§ **Work to be completed**:
Of the lines below, write out exactly those from the line with "WPbO3 (space group" through the line with "BaCa2Y (space group", both included, and skip the rest.

§ **Excerpted data**:
---*---
OsAlCl6 (space group R-3m) / r2SCAN+rVV10 (remark: not the ground state) / volume per atom: 30.3 Å³ per atom
ordered Ta0.5Nb0.5Pd (space group No. 123) / HSE12s / calculated band gap: 0.00 eV
Rb3KI4Br2Cl2 (space group No. 1) / HSE06 / effective mass of electrons: 0.86 m_0
cubic gallium antimonide, -1.5% biaxial strain parallel to (110) / PET-OMat-S+D3(BJ) (machine-learned potential) / directionally averaged lattice thermal conductivity κL at 300 K: 25.62 W m-1 K-1 / average lattice thermal conductivity of the isotopically pure crystal at 300 K: 26.35 W m-1 K-1 [lab value: unstrained GaSb (F-43m): thermal conductivity 36 W/(m K) (300 K, handbook value)]
ZnAgSbO4 (space group No. 82) / r²SCAN / volume per atom: 16.2 Å³ per atom
WPbO3 (space group No. 221) / r²SCAN / volume per atom: 12.8 Å³ per atom
BaCa2Y (space group P4/mmm) / MACE-MPA-0 (machine-learned potential) (remark: doubtful: it relaxed to a cell whose proportions differ from the given one's by over 8%) / lowest q = 0 optical phonon frequency ν_opt (minus sign if imaginary): 51.46 1/cm
Cd2MgSTe2 (space group No. 156) / PET-MAD-S 1.6 (machine-learned potential) / Voigt–Reuss–Hill shear modulus: 15.25 GPa / Hill-averaged Young's modulus: 40.81 GPa / c11: 64.40 GPa / c12: 29.91 GPa / c13: 28.30 GPa / c33: 76.17 GPa
BiInCdMg (space group No. 47) / HSE12s / volume per atom: 25.7 Å³ per atom
RhMnTiGe (space group No. 216), +0.8% biaxial strain parallel to (001) / r²SCAN / strain energy: 2.119 meV/atom / average in-plane stress (σxx + σyy)/2 (tensile > 0): 3.208 GPa
ordered Hf1.5Zr0.5Rh (space group No. 123) / HSE06 / volume per atom: 19.0 Å³ per atom
AgBa2RbBr6 (space group No. 146) / GGA-PBEsol (remark: doubtful) / direction-averaged hole mass mh (harmonic mean): 4.519 m_0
---*---
§ **Final answer**:
WPbO3 (space group No. 221) / r²SCAN / volume per atom: 12.8 Å³ per atom
BaCa2Y (space group P4/mmm) / MACE-MPA-0 (machine-learned potential) (remark: doubtful: it relaxed to a cell whose proportions differ from the given one's by over 8%) / lowest q = 0 optical phonon frequency ν_opt (minus sign if imaginary): 51.46 1/cm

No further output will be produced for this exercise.